InfraSight includes a machine learning–based anomaly detection module designed to automatically identify unseen attacks and abnormal container behavior in real time. It operates in an online learning fashion using the River Python library, which enables continuous adaptation to new data streams.

🎯 Overview & Purpose

The anomaly detection subsystem continuously monitors container activity to detect deviations from normal behavior. Two complementary models are used:

  • Resource Usage Model: Detects unusual patterns in CPU, memory, and I/O usage.
  • Syscall Frequency Model: Identifies abnormal syscall invocation rates.

Both models aim to detect zero day or previously unseen attack behaviors by learning the baseline behavior of each container directly from live event streams.

⚙️ Architecture & Workflow

The anomaly detection service consumes data directly from Kafka, where InfraSight’s eBPF-based client and server publishes telemetry events.

The workflow proceeds in three stages:

  1. Data Ingestion: Events are streamed from Kafka topics corresponding to resource usage and syscall frequencies.

  2. Learning Phase: For each container, a dedicated model is created. The model observes the first events for approximately 5–15 minutes, depending on the container’s activity level, to establish its baseline behavior.

  3. Detection Phase: Once the warmup period ends, the model begins producing anomaly scores and emits alerts when unusual patterns are detected.

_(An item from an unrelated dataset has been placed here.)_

Machine-learned estimates follow: all values approximate what the named method would give, and none is a calculation or measurement. Some random noise has been added.

Modelling the amorphous Y0.8Ta0.2O1.7/SiGe3(001) heterointerface hosting the Zn-on-Si substitution (remark: an idealized interface; a learned potential made the glass) with estimated r2SCAN, one finds that the bulk-to-interface segregation energy is 0.2 eV.
If you need the dopant segregation energy (best interface site relative to the semiconductor interior, negative if the interface is preferred) for an interface between Tl and Ge(110) containing Se on a host lattice site (remark: an idealized interface), estimated r2SCAN gives about -2.2 eV.
The estimated r2SCAN functional places the interfacial segregation energy for one In atom in place of a host Si atom where Al (fcc) meets SiGe(001) (remark: an idealized interface) at about -0.5 eV.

🧩 Each container maintains its own model instance, ensuring that detection remains context aware and sensitive to its unique behavior profile.

🧮 Model Details

InfraSight currently uses two online models for anomaly scoring:

Model Description Parameters
One-Class SVM Learns normal behavior and assigns a signed score to each event. Default configuration
Quantile Filter Flags events above the 99th percentile of previously seen scores. q = 0.99

Feature Extraction

The features used by each model are defined in the database schema:

Warmup Phase

  • The first 50 events per container are used exclusively for model initialization and are not evaluated for anomalies.

Scoring and Alerting

An event is classified as anomalous when:

  • The Quantile Filter detects that the score exceeds the 99th percentile of previous scores, or
  • The One-Class SVM score is below 0.

🚨 Alerting & Output

When an anomaly is detected:

  • An alert is logged to standard output with details such as container ID, timestamp, and anomaly type.